JEREMY ALDEN, LOUIS ALBRECHTS AND ARTUR DA ROSA PIRES
Globalization processes have an impact on the states capacity to govern and this, in turn is leading to a recomposition of the role of the state and to a search for new forms of regulation (see Le Gals, 1998). Globalization does not imply sameness between places but a continuation of the significance of territorial diversity and difference (Amin and Thrift, 1994). Each mode of regulation is characterized by a series of formal or informal practices, embodied in the state or other scale defined formal or informal institutions or levels of governance, through which the conflicting nature of social relationships is guided and negotiated and which assure the reproducibility of the relationships as well as their transformation (Swyngedouw, 1997). This brings us to competences of different levels of government.
The New Economic Policy emerging in many countries is not against state interventions. It aims to reorient state intervention away from monopoly market regulations and restriction of civil behavior and public and ethical entrepreneurialism.

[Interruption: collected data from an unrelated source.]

Relaxed crystal structures

HgNi3O4 (P-3m1), relaxed in r2SCAN+U:
{"group": "P-3m1", "cell": {"a": 3.048, "c": 10.784}, "sites": [["Hg", "1a", 0, 0, 0], ["Ni", "1b", 0, 0, 0.5], ["Ni", "2d", "1/3", "2/3", 0.2807], ["O", "2c", 0, 0, 0.1853], ["O", "2d", "1/3", "2/3", 0.6086]]}

HgNi8O9 (R-3m), relaxed in r2SCAN+U:
{"group": "R-3m", "cell": {"a": 2.998, "c": 68.446}, "sites": [["Hg", "3a", 0, 0, 0], ["Ni", "6c", 0, 0, 0.2888], ["Ni", "6c", 0, 0, 0.0796], ["Ni", "6c", 0, 0, 0.4478], ["Ni", "6c", 0, 0, 0.1841], ["O", "6c", 0, 0, 0.0293], ["O", "6c", 0, 0, 0.3956], ["O", "6c", 0, 0, 0.2363], ["O", "6c", 0, 0, 0.1318], ["O", "3b", 0, 0, 0.5]]}

HgNi6O7 (P-3m1), relaxed in r2SCAN+U:
{"group": "P-3m1", "cell": {"a": 3.009, "c": 17.998}, "sites": [["Hg", "1a", 0, 0, 0], ["Ni", "2d", "1/3", "2/3", 0.1692], ["Ni", "2c", 0, 0, 0.3021], ["Ni", "2d", "1/3", "2/3", 0.566], ["O", "2c", 0, 0, 0.1112], ["O", "2d", "1/3", "2/3", 0.7638], ["O", "2d", "1/3", "2/3", 0.3681], ["O", "1b", 0, 0, 0.5]]}

HgNi5O6 (R-3m), relaxed in r2SCAN+U:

In contrast to the 1970s the 1990s witnessed a move away from the modernist conceptions of the provider state to the adoption of a more entrepreneurial style in which the government enables through framing and promoting the activities of citizens and business. In many places of Europe there is a pervasive struggle in the terrain of governance at the present time between traditional representative democracy and a more direct democracy. There are critical shifts in the domains of intervention, actors, institutional structures and policy tools. This brings us to a rather fundamental shift from traditional governing structures to a more diffused, fragmented mode of governance. There is a plea for a change in the way in which public problems are dealt with and the governing activity is developed. It becomes more and more difficult to ignore citizen demands. There is an accelerating policy rhetoric that calls for more integration between policy areas and for a stronger emphasis on managing, in strategic ways the evolution of the qualities of cities, city regions, valued landscapes.

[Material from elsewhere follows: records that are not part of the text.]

- a C vacancy near the interface of SiO2 on the polar faces of 4H-SiC

They can include metastable forms and reference structures, such as a clean host or a free molecule. Learned potentials proposed many of the starting structures, and made any amorphous part.

A periodic cell (C90H8NO63Si119, charge -4, net moment 1 μB), relaxed in r2SCAN:
281
Lattice="11.0972 0 0 -0.4268 11.089 0 -0.8096 0.6209 25.9901" pbc="T T T"
C 4.056 4.637 0.497
C 4.931 1.637 0.635
C 3.166 7.633 0.624
C 7.96 1.053 0.734
C 1.888 2.387 0.747
C 0.971 5.3 0.73
C 6.16 6.863 0.691
C 8.273 9.033 0.695
C 10.846 0.111 0.753
C 10.006 3.064 0.768
C 7.024 3.897 0.772
C 9.178 6.071 0.81
C 0.176 8.293 0.794
C 5.301 9.819 0.774
C 2.31 10.57 0.755
Si 3.625 2.901 1.238
Si 2.757 5.856 1.184
Si 5.728 5.132 1.308
Si 4.879 8.086 1.34
Si 1.886 8.823 1.344
Si 7.031 10.326 1.286
Si 1.444 0.676 1.389
Si 6.588 2.182 1.356
Si 0.601 3.568 1.393
Si 8.73 4.321 1.388
Si -0.229 6.589 1.439
Si 7.849 7.328 1.359
Si 9.977 9.505 1.385
Si 4.032 11.048 1.363
Si 9.642 1.373 1.499
C 2.745 5.84 3.12
C 6.584 2.152 3.226
C 3.61 2.897 3.157
C 5.721 5.112 3.193
C 7.869 7.32 3.232
C 4.874 8.074 3.207
C 1.895 8.801 3.219
C 7.029 10.307 3.188
C 4.029 11.037 3.23
C 1.46 0.665 3.258
C 9.588 1.39 3.326
C 0.611 3.61 3.257
C 8.73 4.355 3.254
C -0.231 6.577 3.28
C 9.992 9.526 3.259
Si 5.301 3.382 3.845
Si 2.328 4.125 3.832
Si 4.439 6.344 3.819
Si 6.582 8.576 3.844
Si 6.171 0.427 3.862
Si 3.173 1.174 3.861
Si 0.194 1.895 3.915
Si 8.287 2.627 3.898
Si 10.444 4.846 3.893
Si 7.431 5.592 3.862
Si 1.49 7.065 3.855
Si 9.575 7.805 3.895
Si 3.598 9.302 3.857
Si 0.616 10.026 3.887
Si 8.712 10.76 3.907
C 6.162 0.412 5.74
C 3.17 1.163 5.748
C 5.299 3.373 5.736
C 2.337 4.115 5.736
C 7.431 5.594 5.741
C 4.442 6.342 5.711
C 1.486 7.067 5.743
C 6.584 8.567 5.741
C 3.596 9.284 5.727
C 0.181 1.894 5.794
C 8.286 2.631 5.764
C 10.439 4.851 5.759
C 9.575 7.806 5.771
C 0.611 10.024 5.773
C 8.715 10.755 5.784
Si 1.468 0.669 6.414
Si 9.554 1.397 6.419
Si 6.573 2.134 6.396
Si 3.609 2.873 6.411
Si 0.63 3.625 6.393
Si 8.725 4.359 6.377
Si 5.709 5.106 6.362
Si 2.758 5.835 6.394
Si -0.222 6.577 6.382
Si 7.853 7.324 6.379
Si 4.874 8.063 6.378
Si 1.904 8.794 6.396
Si 10.001 9.532 6.416
Si 7.005 10.289 6.423
Si 4.024 11.004 6.37
C 8.741 4.363 8.224
C 5.696 5.116 8.214
C 7.852 7.334 8.246
C 4.014 10.968 8.203
C 1.458 0.676 8.288
C 9.539 1.396 8.298
C 6.564 2.145 8.251
C 3.607 2.852 8.298
C 0.636 3.629 8.264
C 2.76 5.831 8.288
C -0.216 6.59 8.251
C 4.883 8.063 8.262
C 1.903 8.797 8.275
C 10.001 9.541 8.292
C 7.006 10.307 8.312
Si 9.156 6.114 8.845
Si 1.907 2.399 8.944
Si 10.023 3.115 8.868
Si 6.984 3.888 8.853
Si 4.037 4.567 8.936
Si 1.05 5.349 8.919
Si 6.148 6.822 8.907
Si 3.191 7.568 8.924
Si 0.202 8.313 8.915
Si 8.28 9.056 8.925
Si 5.294 9.795 8.94
Si 2.334 10.54 8.929
Si -0.685 11.279 8.931
Si 7.796 0.975 9.012
Si 4.89 1.548 8.972
C 7.03 4.049 10.588
C 10.038 3.114 10.722
C 9.203 6.154 10.689
C 1.874 2.423 10.842
C 4.046 4.54 10.84
C 1.058 5.356 10.826
C 6.133 6.882 10.8
C 3.2 7.58 10.825
C 0.23 8.337 10.804
C 8.304 9.038 10.812
C 5.306 9.884 10.82
C 2.357 10.616 10.779
C -0.72 11.299 10.819
C 7.744 0.955 11.019
Si 8.692 4.377 11.077
Si 5.798 5.067 11.348
Si 4.765 0.557 11.364
Si 1.479 0.682 11.404
Si 2.787 5.824 11.45
Si -0.233 6.597 11.399
Si 7.875 7.295 11.383
Si 1.958 8.894 11.403
Si 10.012 9.554 11.402
Si 9.521 1.46 11.484
Si 0.592 3.631 11.456
Si 4.893 8.157 11.455
Si 7.008 10.259 11.479
Si 3.59 2.773 11.601
N 6.501 1.424 11.826
C 8.749 4.342 12.808
C 5.818 5.073 13.245
C 1.486 0.687 13.287
C 6.628 2.055 13.289
C -0.268 6.541 13.315
C 7.907 7.256 13.301
C 1.901 8.825 13.291
C 10.027 9.556 13.283
C 0.559 3.631 13.424
C 2.785 5.868 13.363
C 4.924 8.065 13.42
C 7.043 10.227 13.371
C 9.589 1.447 13.454
C 4.046 11.025 13.454
C 3.546 2.956 13.564
Si 8.335 2.855 13.811
Si 10.187 4.787 13.846
Si 7.627 5.418 13.776
Si 5.363 3.373 13.855
Si 4.562 6.293 13.89
Si 1.445 7.101 13.884
Si 9.604 7.808 13.85
Si 0.634 10.054 13.883
Si 8.732 10.766 13.938
Si 6.181 0.38 13.971
Si 3.195 1.149 13.987
Si 0.227 1.877 13.993
Si 6.669 8.504 13.982
Si 3.585 9.283 13.997
Si 2.237 4.213 14.059
C 8.684 4.379 15.13
H 1.304 7.186 15.339
O 5.6 3.548 15.522
O 4.793 6.106 15.538
O 9.553 7.938 15.497
O 0.671 10.205 15.55
O 6.138 0.373 15.627
O 2.946 1.043 15.64
O 6.998 8.534 15.64
O 3.338 8.957 15.649
O 8.751 10.515 15.59
O 0.407 1.655 15.682
O 1.909 4.542 15.681
Si 8.498 9 16.128
Si 1.523 0.544 16.217
H 8.646 4.399 16.217
Si 5.212 4.821 16.434
H 10.384 1.691 17.054
Si 2.435 5.131 17.083
O 2.522 6.743 17.146
Si 3.113 8.258 17.084
Si 6.236 0.748 17.153
O 3.897 4.471 17.334
O 7.424 1.826 17.363
O 6.281 5.199 17.604
O 4.88 1.446 17.748
O 8.77 8.959 17.711
O 4.576 8.215 17.778
O 1.209 11.493 17.837
O 10.014 1.525 17.94
O 6.115 10.449 17.964
O 2.119 9.091 18.079
Si 8.618 2.158 18.385
O 1.56 4.612 18.357
O 8.761 3.776 18.546
O 8.96 6.486 18.72
Si 5.595 9.08 18.652
Si 8.399 7.996 18.938
Si 1.49 10.314 18.925
Si 4.547 2.199 19.14
O 6.79 8.069 19.071
Si 5.867 5.017 19.186
O 2.984 2.581 19.313
O 5.464 3.476 19.436
Si 8.691 5.082 19.493
H 4.818 5.932 19.626
Si 1.897 3.715 19.664
O 0.079 9.997 19.654
O 8.183 1.461 19.787
O 4.846 9.523 20.009
O 7.196 5.232 20.098
O 0.516 3.039 20.19
O 2.506 10.663 20.172
O 4.974 1.147 20.287
O 9.053 8.588 20.284
O 9.76 4.882 20.686
Si 4.06 10.752 20.675
Si -0.993 9.689 20.818
O 2.451 4.642 20.907
Si 8.679 1.166 21.286
Si -0.524 3.62 21.305
O 9.267 10.986 21.309
O 9.538 2.471 21.735
O 1.05 6.694 21.752
O -0.221 9.024 22.076
O 7.351 0.932 22.204
Si 1.659 5.25 22.193
O 4.523 10.67 22.227
O 0.412 4.223 22.502
Si 0.2 7.636 22.768
Si 5.62 11.534 23.075
O 9.965 6.803 23.2
O 2.53 5.52 23.519
O 5.208 1.587 23.809
O 1.157 7.917 24.039
O 8.852 4.461 24.07
O 4.103 3.707 24.204
O 2.619 1.585 24.348
O 9.752 2.033 24.312
O 5.071 6.003 24.292
O 3.935 8.198 24.263
O 6.665 8.263 24.261
O 2.37 10.122 24.321
O 8.699 10.386 24.311
O 6.161 10.666 24.303
O -0.006 11.251 24.323
Si 9.588 5.88 24.478
Si 3.68 5.179 24.628
Si 4.067 2.214 24.758
Si 5.317 7.521 24.828
Si 2.443 8.574 24.783
Si 7.314 9.679 24.846
Si 1.492 11.328 24.915
Si 9.627 11.63 24.897
Si 8.789 3.133 25.048
O 7.43 2.166 25.306
O -0.093 5.683 25.277
O 8.533 6.764 25.341
H 0.996 3.02 25.643
H 6.251 4.503 25.669
H -0.661 8.87 25.69
H 4.459 10.454 25.673

A periodic cell (C90H8NO63Si119, charge -3), relaxed in r2SCAN:
281
Lattice="11.0972 0 0 -0.4268 11.089 0 -0.8096 0.6209 25.9901" pbc="T T T"
C 4.071 4.62 0.489
C 4.942 1.621 0.628
C 3.181 7.607 0.607
C 10.863 0.093 0.738
C 7.974 1.025 0.712
C 1.898 2.365 0.736
C 0.985 5.285 0.712
C 6.171 6.844 0.675
C 8.287 9.01 0.674
C 2.328 10.542 0.734
C 10.028 3.037 0.763
C 7.046 3.875 0.751
C 9.196 6.051 0.793
C 0.193 8.271 0.777
C 5.316 9.8 0.756
Si 3.635 2.882 1.229
Si 2.766 5.836 1.169
Si 6.61 2.16 1.331
Si 5.752 5.112 1.285
Si 7.867 7.304 1.339
Si 4.892 8.068 1.318
Si 1.904 8.8 1.329
Si 7.046 10.303 1.259
Si 4.045 11.025 1.347
Si 1.472 0.644 1.365
Si 0.621 3.562 1.373
Si 8.75 4.303 1.377
Si -0.213 6.569 1.425
Si 9.995 9.481 1.364
Si 9.645 1.347 1.479
C 3.634 2.881 3.141
C 2.767 5.825 3.11
C 1.482 0.649 3.233
C 6.61 2.135 3.205
C 0.636 3.592 3.239
C 8.752 4.342 3.239
C 5.744 5.094 3.175
C 7.892 7.302 3.213
C 4.896 8.051 3.188
C 1.915 8.784 3.206
C 10.014 9.503 3.237
C 7.051 10.293 3.164
C 4.047 11.015 3.213
C 9.62 1.37 3.303
C -0.206 6.556 3.269
Si 6.186 0.41 3.843
Si 3.199 1.16 3.846
Si 5.324 3.367 3.837
Si 2.357 4.108 3.823
Si 4.465 6.324 3.822
Si 6.606 8.552 3.829
Si 3.62 9.278 3.848
Si 0.228 1.879 3.909
Si 8.316 2.616 3.877
Si 10.464 4.827 3.886
Si 7.453 5.577 3.85
Si 1.513 7.052 3.852
Si 9.597 7.787 3.885
Si 0.634 10.008 3.873
Si 8.742 10.736 3.888
C 6.186 0.396 5.712
C 3.2 1.151 5.73
C 8.318 2.617 5.736
C 5.33 3.36 5.72
C 2.366 4.104 5.72
C 10.467 4.834 5.75
C 7.459 5.578 5.732
C 4.474 6.322 5.715
C 1.513 7.049 5.739
C 6.607 8.545 5.715
C 3.621 9.265 5.715
C 0.225 1.884 5.767
C 9.601 7.791 5.759
C 0.639 10.011 5.758
C 8.743 10.743 5.757
Si 1.502 0.657 6.403
Si 9.602 1.391 6.378
Si 6.6 2.115 6.368
Si 3.641 2.861 6.406
Si 0.665 3.612 6.386
Si 8.751 4.341 6.368
Si 5.745 5.084 6.37
Si 2.789 5.816 6.397
Si -0.198 6.56 6.379
Si 7.878 7.311 6.371
Si 4.902 8.049 6.376
Si 1.929 8.778 6.389
Si 10.025 9.521 6.401
Si 7.027 10.267 6.387
Si 4.053 10.992 6.36
C 9.611 1.399 8.229
C 6.604 2.104 8.208
C 8.762 4.349 8.224
C 5.746 5.084 8.241
C -0.194 6.571 8.248
C 7.876 7.324 8.239
C 4.041 10.958 8.191
C 1.496 0.663 8.278
C 3.645 2.843 8.285
C 0.676 3.618 8.255
C 2.797 5.811 8.293
C 4.912 8.045 8.267
C 1.923 8.779 8.269
C 10.022 9.533 8.273
C 7.027 10.279 8.255
Si 7.022 3.818 8.822
Si 9.175 6.1 8.839
Si 7.895 0.936 8.893
Si 10.066 3.108 8.86
Si 1.083 5.334 8.923
Si 6.178 6.8 8.909
Si 3.213 7.55 8.927
Si 0.212 8.3 8.905
Si 8.295 9.059 8.909
Si 5.315 9.796 8.919
Si 2.36 10.522 8.906
Si -0.652 11.273 8.913
Si 4.929 1.537 9.007
Si 1.951 2.388 8.951
Si 4.072 4.537 8.956
C 10.09 3.127 10.72
C 7.054 3.658 10.674
C 9.165 6.123 10.687
C 7.811 1.151 10.791
C 1.905 2.411 10.847
C 1.084 5.351 10.826
C 6.173 6.783 10.804
C 3.216 7.556 10.825
C 0.202 8.32 10.789
C 8.264 9.113 10.797
C 5.284 9.903 10.813
C 2.324 10.568 10.785
C -0.697 11.3 10.799
C 4.09 4.471 10.87
N 6.781 2.216 11.053
Si 8.738 4.328 11.143
Si 4.395 0.292 11.403
Si 1.456 0.688 11.417
Si -0.24 6.576 11.399
Si 7.876 7.324 11.393
Si 1.928 8.836 11.416
Si 9.997 9.572 11.398
Si 6.969 10.435 11.445
Si 9.554 1.481 11.471
Si 0.635 3.634 11.477
Si 5.823 4.955 11.451
Si 2.816 5.792 11.475
Si 4.913 8.118 11.461
Si 3.621 2.711 11.668
C 8.726 4.324 12.872
C 1.477 0.699 13.288
C -0.272 6.557 13.292
C 7.909 7.296 13.285
C 1.893 8.83 13.29
C 10.015 9.581 13.272
C 7.015 10.326 13.34
C 9.582 1.486 13.447
C 0.579 3.655 13.439
C 5.828 5.066 13.358
C 2.8 5.873 13.377
C 4.927 8.087 13.396
C 4.039 11.044 13.417
C 3.573 2.957 13.621
Si 7.655 5.457 13.838
Si 9.604 7.834 13.845
Si 10.197 4.814 13.871
Si 4.569 6.331 13.934
Si 1.439 7.101 13.874
Si 6.667 8.569 13.94
Si 0.618 10.068 13.887
Si 8.718 10.813 13.931
Si 3.18 1.166 14.006
Si 0.215 1.9 13.992
C 6.655 2.179 13.991
Si 8.308 2.878 13.981
Si 3.582 9.289 14.007
Si 6.172 0.467 14.082
Si 2.261 4.219 14.099
Si 5.374 3.4 14.159
C 8.795 4.512 15.196
H 1.273 7.178 15.319
O 9.549 7.965 15.49
O 2.936 1.007 15.647
O 4.729 6.323 15.597
O 6.986 8.557 15.59
O 3.313 8.979 15.644
O 0.641 10.219 15.552
O 8.731 10.528 15.579
O 0.403 1.681 15.672
O 1.971 4.567 15.726
O 5.552 11.152 15.695
O 5.346 3.793 15.788
Si 8.472 9.011 16.116
Si 1.494 0.56 16.224
H 8.811 4.63 16.277
Si 5.097 5.12 16.622
H 10.35 1.744 17.044
Si 2.314 5.255 17.146
Si 3.055 8.314 17.094
Si 6.175 0.646 17.156
O 2.295 6.873 17.156
O 7.38 1.718 17.307
O 3.811 4.835 17.577
O 4.84 1.4 17.736
O 8.675 8.937 17.706
O 1.568 0.471 17.846
O 6.205 5.465 17.761
O 4.51 8.185 17.804
O 9.971 1.571 17.922
O 2.135 9.219 18.087
O 6.071 10.415 18.068
Si 8.538 2.142 18.337
O 1.421 4.639 18.365
O 8.62 3.766 18.504
O 8.881 6.47 18.718
Si 5.514 9.047 18.714
Si 8.326 7.979 18.946
Si 1.447 10.395 18.941
Si 4.544 2.212 19.099
O 2.986 2.636 19.233
O 6.722 8.061 19.158
O 5.484 3.482 19.349
Si 5.839 5.06 19.316
Si 8.645 5.054 19.479
Si 1.869 3.72 19.63
O 0.04 10.015 19.642
O 8.144 1.454 19.76
H 4.803 5.886 19.928
O 4.712 9.504 20.04
O 0.539 2.977 20.199
O 7.2 5.196 20.2
O 2.432 10.758 20.209
O 4.944 1.177 20.279
O 9.031 8.572 20.27
O 9.788 4.84 20.603
Si 3.998 10.793 20.678
Si 10.069 9.682 20.799
O 2.431 4.639 20.881
Si 8.655 1.164 21.25
Si -0.523 3.59 21.269
O 9.228 10.974 21.301
O 9.522 2.461 21.716
O 1.05 6.698 21.737
O -0.246 9.021 22.062
O 7.34 0.939 22.194
Si 1.643 5.244 22.165
O 4.482 10.715 22.23
O 0.39 4.225 22.478
Si 0.192 7.636 22.741
Si 5.619 11.534 23.058
O 9.969 6.786 23.186
O 2.52 5.51 23.502
O 5.249 1.588 23.845
O 1.145 7.913 24.026
O 8.851 4.445 24.079
O 4.081 3.69 24.197
O 3.941 8.163 24.247
O 2.638 1.557 24.34
O 9.793 2.023 24.3
O 5.078 5.974 24.284
O 6.68 8.234 24.253
O 2.395 10.097 24.312
O 8.711 10.371 24.307
O 6.165 10.634 24.271
O 0.01 11.219 24.309
Si 9.602 5.864 24.458
Si 3.672 5.168 24.6
Si 4.077 2.199 24.747
Si 5.327 7.495 24.806
Si 2.448 8.544 24.756
Si 7.321 9.66 24.818
Si 1.509 11.299 24.89
Si 9.645 11.612 24.872
Si 8.821 3.108 25.033
O 7.474 2.12 25.299
O -0.079 5.662 25.265
O 8.554 6.748 25.331
H 1.008 3 25.631
H 6.27 4.487 25.647
H -0.64 8.843 25.673
H 4.475 10.431 25.655

A periodic cell (C90H8NO63Si119, charge -2, net moment 1 μB), relaxed in r2SCAN:
281
Lattice="11.0972 0 0 -0.4268 11.089 0 -0.8096 0.6209 25.9901" pbc="T T T"
C 4.069 4.629 0.488
C 4.939 1.629 0.629
C 3.179 7.617 0.609
C 10.86 0.102 0.74
C 7.971 1.033 0.715
C 1.895 2.374 0.737
C 0.982 5.294 0.712
C 6.169 6.854 0.678
C 8.285 9.018 0.679
C 2.326 10.551 0.736
C 10.024 3.045 0.764
C 7.043 3.883 0.753
C 9.193 6.06 0.796
C 0.191 8.28 0.781
C 5.314 9.807 0.761
Si 3.633 2.891 1.223
Si 2.764 5.847 1.163
Si 6.607 2.168 1.33
Si 5.749 5.122 1.282
Si 7.864 7.313 1.34
Si 4.889 8.076 1.319
Si 1.903 8.809 1.329
Si 7.043 10.312 1.257
Si 4.043 11.034 1.346
Si 1.469 0.652 1.363
Si 0.617 3.571 1.369
Si 8.748 4.312 1.375
Si -0.215 6.578 1.424
Si 9.993 9.491 1.363
Si 9.643 1.356 1.477
C 3.631 2.892 3.139
C 2.765 5.837 3.109
C 1.479 0.659 3.235
C 6.608 2.144 3.208
C 0.632 3.602 3.238
C 8.75 4.353 3.239
C 5.742 5.105 3.175
C 7.888 7.312 3.217
C 4.894 8.061 3.195
C 1.914 8.795 3.21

Immediate Cause for the Book
Planning today has to deal with a completely different world from the one in which many of the basic ways of thought of the profession were founded. The traditional planning approaches often seem less relevant today when so much of the official rhetoric is of sustainable development, deregulation and competitiveness in a global world. Moreover, a growing number of citizens want to have a voice in the design of the future of their community, city, region etc. When problems and challenges change, often the institutions do not and, therefore, become a problem themselves. Institutions may need to change to address new challenges.